TRY IT: Print exactly the lines below between the line holding "A: The interlayer" and the line holding "Answer: interlayer binding", inclusive, and nothing more.
· · · · ·
Calculated properties

r²SCAN run on Cs₂SiF₆ [Fm3̄m] finished: cell volume per atom = 19.4 Å³/atom; vs experimental value: volume 19.52 Å³/atom (diffraction)
PET-OMAD-S (machine-learned potential) run on PdCdF6 [R-3] finished: cell volume per atom = 13.7 Å³/atom; vs experimental value: volume 13.40 Å³/atom (diffraction)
Computed values

[GGA-PBE] Y2AgI2 (P-3m1), wavelength: 1550, thickness: 10: least plasma energy over polarisations = 0.16 eV, width of the clear window above the lowest plasmon = 0.00 eV, reflectance at 1550 nm = 53 %, plasmonic quality −ε1/ε2 at 1550 nm = 0.09, lightness L* = 56, redness a* = 4
[GGA-PBEsol] Nb3Te4 (Pm-3m), wavelength: 633, thickness: 10: least plasma energy over polarisations = 4.85 eV, reflectance at 633 nm = 63 %, plasmonic quality −ε1/ε2 at 633 nm = 0.67, lightness L* = 82, redness a* = -1, yellowness b* = 12
[r²SCAN] ordered MgPd2Sn0.5Si0.5 (P4/mmm): least plasma energy over polarisations = 6.77 eV, share of sunlight that a flat surface absorbs = 32 %, plasmonic quality −ε1/ε2 at 800 nm = 2.22, reflectance at 800 nm = 85 %, transmittance of daylight through a film 10 nm thick = 66 %, contrast of the reflectance between polarisations at 800 nm = 20 points
[GGA-PBEsol] Ti3CSb (Cmcm), wavelength: 633, thickness: 10: least plasma energy over polarisations = 2.28 eV, reflectance at 633 nm = 47 %, plasmonic quality −ε1/ε2 at 633 nm = 0.00, lightness L* = 73, redness a* = 1, yellowness b* = 3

Calculated properties

| compound | symmetry | case | theory | result | experimental value |
|---|---|---|---|---|---|
| WMn$_2$Ge | P4/mmm | (001) plane strained biaxially by +0.75% | SCAN | DOS within ~0.2 eV of E$_F$ 0.278 states/eV per atom; ⟨v$_F$⟩ 4.417 10⁵ m/s; strain-induced change in total energy 2.142 meV atom⁻¹; mean in-plane normal stress in the tension-positive convention 3.778 GPa | - |
| GaAl$_3$P$_3$Sb | R3m | - | MACE-MPA-0 (machine-learned potential) | formation energy from the elements -0.42 eV atom⁻¹ | - |
| RbGdS$_2$ | P6$_3$/mmc | - | DFT (r2SCAN) | magnetic moment 1.75 μ_B/atom | - |
| Fe5Si | C2/m | spins ferromagnetic | DFT-PBEsol | mean atomic volume 10.9 Å^3/atom | - |
| Ir$_3$Pt$_2$Al$_5$ | P4/mmm | (001) plane strained biaxially by -2% | DFT-PBEsol | DOS within ~0.2 eV of E$_F$ 0.254 states/eV per atom; strain-induced change in total energy 9.598 meV atom⁻¹; mean in-plane normal stress in the tension-positive convention -5.402 GPa | - |
| Lu$_6$CN$_2$ | C2/m | - | DFT-PBEsol | mean atomic volume 18.6 Å^3/atom | - |
| TiMn2Ga | Fm-3m | - | PBEsol+DMFT | long-time d-shell moment in the paramagnet (maximum over sites) 2.061 μB; maximum short-time (τ = 0) d-shell moment 2.758 μB | - |
| Ni$_3$Co | P6$_3$/mmc | (0001) plane strained biaxially by +1.2% | DFT-PBEsol | magnetic moment 0.91 μ_B/atom | unstrained Ni3Co (alloy, Fm-3m): saturation moment per atom 0.9625 μB (magnetic induction) |
| Li$_3$AgCl$_4$ | R3m | - | DD-r2SCANH | calculated minimum direct energy gap 5.993 eV | - |
| NbMoC2 | P-62m | - | RPA@r2SCAN | formation energy from the elements -0.18 eV atom⁻¹ | - |
| LiBi$_4$Nb$_3$O$_{14}$ | C2/c | [001], [010] shear strain component = +3% | DFT (r2SCAN) | calculated E$_{gap}$ 3.19 eV | unstrained LiBi4Nb3O14 (C2/c): band gap 3.0 eV |
| IrCu$_4$Al$_5$ | P4/mmm | - | hybrid DFT (HSE06) | frequency of the lowest Γ-point optical mode (negative values denote imaginary frequencies) 60.87 1/cm | - |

Computed values

(210) Al1 Cr1 V2 surface in F-43m by r2SCAN meta-GGA -> surface formation energy 2.2 J/m2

According to r2SCAN+rVV10, Fe7 Ru1 in Fm-3m, No. 225 has a spin polarization near the Fermi level of -53.14 % and a largest atomic spin magnetic moment of 2.978 μ_B.

At the HSE06 hybrid DFT level, B2 Co1 O6 Sn1 in R-3, No. 148 shows a largest atomic spin magnetic moment of 2.753 μ_B.

At the MACE-MPA-0 (machine-learned potential) level, Nb2 Ni1 Ta3 in Cmmm, No. 65 shows a Voigt–Reuss–Hill shear modulus of 55.18 GPa, an E_VRH of 151.4 GPa, a νH of 0.372, a polycrystalline longitudinal elastic wave velocity vl of 4.600 km s⁻¹, a transverse sound velocity vt of the polycrystalline aggregate of 2.075 km s⁻¹ and an elastic-constant Debye temperature TD of 270.9 K.

At the optB86b-vdW level, Cr3 Ga1 Rh1 V3 in R3, No. 146 (lattice fixed to that of V3Mo3RhGa) (remark: doubtful) shows an electronic density of states near the Fermi level (within about 0.2 eV) of 1.144 states/eV per atom, a spin polarization near the Fermi level of -0.23 % and a largest atomic spin magnetic moment of 1.330 μ_B.

At the DFT (PBEsol) level, La2 Pt3 Rh1 Sn4 in P-4m2, No. 115 (at 6 GPa) shows an electronic density of states near the Fermi level (within about 0.2 eV) of 0.632 states/eV per atom.

At the HSE06 hybrid DFT level, Sr2RuBiO6 in Fm-3m shows an average volume per atom of 14.6 Å3/atom.

At the DFT-LDA level, Fe1 Nb6 Sn2 in P-62m, No. 189 shows a theoretical band gap of 0.00 eV.

At the DFT (PBEsol) level, Ag1 Ir2 Li1 O6 in R3, No. 146 (-1% axial strain in the [11-20] direction) shows an a of 5.293 Å, a c-axis lattice parameter of 13.14 Å, a calculated density of 9.371 g/cm3, a mean distance to the closest neighbouring atom of 1.974 Å, a minimum distance from O to its nearest neighbors of 1.957 Å and a distance from oxygen to the furthest atom in its first coordination sphere of 2.094 Å.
Computed values

r²SCAN run on Hf6C (P-31m), (11-21) facet finished: surface energy = 2.13 J/m2
r²SCAN run on IrFe3 (Fm-3m), (2 1 1) facet finished: surface energy = 2.70 J/m2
First-principles data

cubic LuPd(110)/D8m W5Si3(110) interface by r2SCAN+rVV10 → work of separation per unit area 3.30 J m-2, closest atomic contact across the interface 2.68 angstrom, work function of the film minus that of the substrate -1.17 eV
monoclinic Te2O5(10-1)/hexagonal MoTe2(0001) stack by r2SCAN+rVV10 with HSE06 band edges → valence band discontinuity ΔE_v (positive if higher in the film) -2.88 eV, conduction band discontinuity ΔE_c (positive if higher in the film) -0.75 eV
Sc3CoC4 on top of GaN(0001) by r2SCAN with HSE06 band edges (remark: this method failed its lab check) → n-SBH 1.50 eV, p-SBH 1.65 eV
CaZr0.5Ti0.5O3/KNbO3 heterojunction on a (001) NdScO3 substrate by a dielectric-dependent hybrid+SOC → valence band discontinuity ΔE_v (positive if higher in the first layer) -0.339 eV, calculated E_g(first layer) 4.673 eV, calculated E_g(second layer) 2.856 eV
Simulation summary

Compound & Symmetry & Method & ν (Hill average) & Isotropic aggregate V_P [km/s] & Transverse acoustic velocity v_T in polycrystalline form [km/s] & Θ_D (elastic) [K] & experiment \\
\hline
NaCl-type calcium monoselenide & - & DFT (PBEsol) & 0.227 & 5.023 & 2.984 & 335.3 & - \\
CaPdAu4 & F-43m, no. 216 & DFT (PBEsol) & 0.348 & 3.664 & 1.770 & 222.8 & - \\
CsCl-type caesium iodide & - & DFT-LDA & 0.252 & 2.459 & 1.416 & 134.2 & Poisson's ratio 0.26 (CsCl type), longitudinal speed of sound 2.225 km/s (CsCl type, 286 K, Hill average of single-crystal elastic constants, ultrasonic pulse), transverse speed of sound 1.276 km/s (CsCl type, 286 K, Hill average from single-crystal constants, ultrasonic pulse), Debye temperature 126 K (CsCl structure, 298 K, from elastic constants) \\
TiTaWMo & Cmm2, no. 35 & DFT (PBEsol) & 0.360 & 4.885 & 2.287 & 304.3 & - \\
CaZrCl6 & Fm-3m, no. 225 & DFT (PBEsol) & 0.321 & 4.700 & 2.413 & 247.7 & - \\
W3Mo & Pm-3n, no. 223 & r2SCAN meta-GGA & 0.304 & 5.423 & 2.880 & 379.2 & - \\
MgPbF6 & Fm-3m, no. 225 & DFT (PBEsol) & 0.302 & 5.161 & 2.749 & 358.5 & - \\
Li2CuSb & F-43m, no. 216 & DFT (PBEsol) & 0.230 & 4.518 & 2.674 & 355.3 & - \\
InZrCu4 & F-43m & DFT (PBEsol) & 0.360 & 4.771 & 2.228 & 307.8 & - \\
zincblende magnesium monosulfide & - & DFT (PBEsol) & 0.359 & 6.313 & 2.964 & 351.7 & - \\
Gd3Sc3TeO12 & R3 & DFT (PBEsol) & 0.299 & 6.178 & 3.308 & 473.2 & - \\
Co3NiCu8 & P-3m1, no. 164 & DFT (PBEsol) & 0.321 & 5.569 & 2.857 & 428.7 & - \\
Task: estimate the DFT (LDA) result for a two-dimensional (2D) nanosheet of TaS2 (bilayer, 0° twist, S atop Ta).
Answer: N(E) within ~0.2 eV of EF 0.537 states/eV per atom

Task: estimate the PBE+D3(BJ) result for a two-dimensional (2D) nanosheet of ZrNBr (bilayer, 0° twist, Br atop N).
Answer: electron affinity (EA) 4.6 eV

Task: estimate the SCAN result for CoNiB2 (Amm2, No. 38).
Answer: N(E) within ~0.4 eV of EF 0.426 states/eV per atom

Q: What does PBE+D3(BJ) give for a two-dimensional (2D) nanosheet of ordered In0.5Ga0.5Se0.5Te0.5 (bilayer, parallel stacking, Se above a hollow site)?
A: The interlayer binding energy of the bilayer is 0.302 J/m².

Task: estimate the MACE-MPA-0+D3(BJ) (machine-learned potential) result for a two-dimensional (2D) nanosheet of ordered GaSe0.5S0.5 (double layer, 180° relative rotation, S facing a hollow of the other layer).
Answer: interlayer binding energy of the bilayer 0.293 J/m²

Q: What does DFT-PBEsol give for CoNiSi2Ge2 (R-3m, No. 166) (superlattice, 4/4 stacking)?
A: The mean atomic volume is 14 Å^3/atom.

Task: estimate the rev-vdW-DF2 result for a two-dimensional (2D) nanosheet of GeC (2L, parallel orientation, C eclipsing C).
Answer: ionization potential 4.9 eV

Q: What does DFT-PBE give for TaNbCN (P3m1, No. 156) (superlattice, 2/2 stacking)?
A: The formation energy from the elements is -0.9 eV atom⁻¹.

Task: estimate the DFT-PBEsol result for ordered Mn3In0.5Ga0.5C (R-3m, No. 166) (superlattice, 2/2 stacking).
Answer: mean atomic volume 11 Å^3/atom

Task: estimate the optB86b-vdW result for PtPdSiGe (Pmc21, No. 26) (superlattice, 1/1 stacking).
Answer: N(E) within ~0.4 eV of EF 0.277 states/eV per atom

Q: What does DFT (LDA) give for a two-dimensional (2D) nanosheet of BiInSeTe2 (bilayer, 180° twist, Te on top of Se) (remark: doubtful)?
A: The ionization potential is 5.6 eV.

Q: What does DFT-PBE give for Y4AlInN6 (Pmmm) (1 + 1 superlattice)?
A: The calculated density is 5.926 g cm⁻³, the average nearest-neighbor distance is 2.332 angstrom, the lattice parameter a is 3.357 angstrom, the unit cell dimension b is 4.857 angstrom, the unit-cell edge length c is 9.993 angstrom and the average distance from In to its 6 nearest neighbors is 2.395 angstrom.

{"formula": "WSTe", "case": "neutral S-on-W antisite (SW) (6-fold site) in a sheet, supercell size: 36 atoms", "xc": "LAK", "ionization potential [eV]": 4.75}
{"formula": "Ga3NAsSb(010)", "sg": "Cm", "case": "3.8 Å thick film", "xc": "MGGAC", "ionization potential [eV]": 5.85}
DFT results

In2BrCl (Pm, No. 6); RPA@r2SCAN (remark: doubtful: it includes the strain energy of another functional's geometry); excess enthalpy over a mechanical mixture of Cmcm InCl and Cmcm InBr 6.422 meV atom⁻¹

Simulation summary

[LDA] GeBi2Sb2Te7 (P-3m1), +3% uniaxial strain along [11-20]: volume = 31 Å³/atom
[MACE-MPA-0 (machine-learned potential)] rhombohedral NbZrCSi (No. 160): lowest optical phonon at the zone centre (negative if imaginary) = 126.1 cm⁻¹
[r2SCAN] orthorhombic Si₈CGe₇ (No. 38), uniaxial strain ∥ [100]: -2%: lattice constant a = 3.745 Å, lattice constant b = 15.25 Å, lattice constant c = 10.86 Å, density = 3.990 g/cm³, mean distance to the nearest neighbour = 2.263 Å, shortest distance from Si to its first shell of neighbours = 1.949 Å
[PET-MAD-S 1.6+D3(BJ) (machine-learned potential)] orthorhombic BaCl₂: volume = 29 Å³/atom [lab value: volume = 29.24 Å³/atom (diffraction)]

First-principles data

monoclinic TlFeSe2 (C2/m, no. 12) / r2SCAN (remark: not the ground state; doubtful) / DOS within ~0.2 eV of EF 0.615 states/eV per atom
(001) tetragonal YZr2N3 surface (I4/mmm, no. 139), slab thickness = 20.9 Å / optB86b-vdW / DOS within ~0.2 eV of EF 0.242 states/eV per atom
tetragonal NiAl5 (P4/mmm, no. 123) / r2SCAN / DOS within ~0.2 eV of EF 0.359 states/eV per atom
(0001) rhombohedral Nb3C2 surface (R-3c, no. 167), slab thickness = 7.5 Å / r2SCAN / DOS within ~0.2 eV of EF 0.734 states/eV per atom
(001) tetragonal CoNi2Al2 surface (I4/mmm, no. 139), slab thickness = 14.4 Å / r2SCAN / DOS within ~0.2 eV of EF 0.594 states/eV per atom
SrZn2 (P63/mmc), (10-10) surface, 10.0 Å film / r²SCAN+D3(BJ) / DOS within ~0.2 eV of EF 0.579 states/eV per atom
BaSrZnAl (R3m), (11-20) surface, 4.5 Å film / r²SCAN+SOC / DOS within ~0.2 eV of EF 1.015 states/eV per atom
TaCo4Ga3 (I4/mmm) / r²SCAN+rVV10 / DOS within ~0.2 eV of EF 0.284 states/eV per atom / spin polarization around the Fermi energy 15.41 % / max. atomic spin moment ms 0.816 Bohr magnetons
tetragonal NpOSe (P4/nmm, no. 129) / HSE06 (remark: doubtful) / DOS within ~0.2 eV of EF 0.556 states/eV per atom / spin polarization around the Fermi energy 97.69 %
(100) orthorhombic Ni5Al3 surface (Pbam, no. 55), slab thickness = 9.9 Å / r²SCAN+rVV10 / DOS within ~0.2 eV of EF 0.536 states/eV per atom
La2Au (Pnma), (001) surface, 18.8 Å film / PBEsol / DOS within ~0.2 eV of EF 1.106 states/eV per atom
tetragonal TiNbSe (P4/nmm, no. 129), atomically thin sheet, 1 ML / r²SCAN+D3(BJ) / DOS within ~0.2 eV of EF 0.569 states/eV per atom
Cr3B2 (P4/mbm), (101) surface, 7.6 Å film / LDA (remark: doubtful: the cells may be in different spin or electronic states, so their differences needn't come from the stated change) / DOS within ~0.2 eV of EF 0.866 states/eV per atom
monoclinic PtNiGa (C2/m, no. 12) / PBEsol / DOS within ~0.2 eV of EF 0.449 states/eV per atom / modulus of rigidity (Hill average) 69.17 GPa / Young's modulus (Voigt–Reuss–Hill average) 186.9 GPa / Poisson's ratio from the Hill-averaged bulk and shear moduli 0.351 / longitudinal wave speed cL in a polycrystal 4.699 km/s / transverse sound velocity vt of the polycrystalline aggregate 2.250 km/s
tetragonal Mo2Pd3 (I4/mmm, no. 139) / r²SCAN-L / DOS within ~0.2 eV of EF 0.900 states/eV per atom
(010) orthorhombic Ca2PtP surface (Amm2, no. 38), slab thickness = 4.3 Å / r2SCAN / DOS within ~0.2 eV of EF 0.758 states/eV per atom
{"formula": "RbCsH2", "sg": "P4/mmm", "xc": "PET-OMAD-S (machine-learned potential)", "incompressibility [GPa]": 13}
{"formula": "AlRuTi2", "sg": "Fm-3m", "xc": "PBEsol", "incompressibility [GPa]": 171}
{"formula": "AlB2-type ZrB2", "sg": "P6/mmm", "case": "at 5 GPa", "xc": "PBEsol", "incompressibility [GPa]": 270, "lab value": "ZrB2 (P6/mmm) at ambient pressure: bulk modulus = 218 GPa"}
· · · · ·
OUTPUT OF THE EXERCISE:
A: The interlayer binding energy of the bilayer is 0.302 J/m².

Task: estimate the MACE-MPA-0+D3(BJ) (machine-learned potential) result for a two-dimensional (2D) nanosheet of ordered GaSe0.5S0.5 (double layer, 180° relative rotation, S facing a hollow of the other layer).
Answer: interlayer binding energy of the bilayer 0.293 J/m²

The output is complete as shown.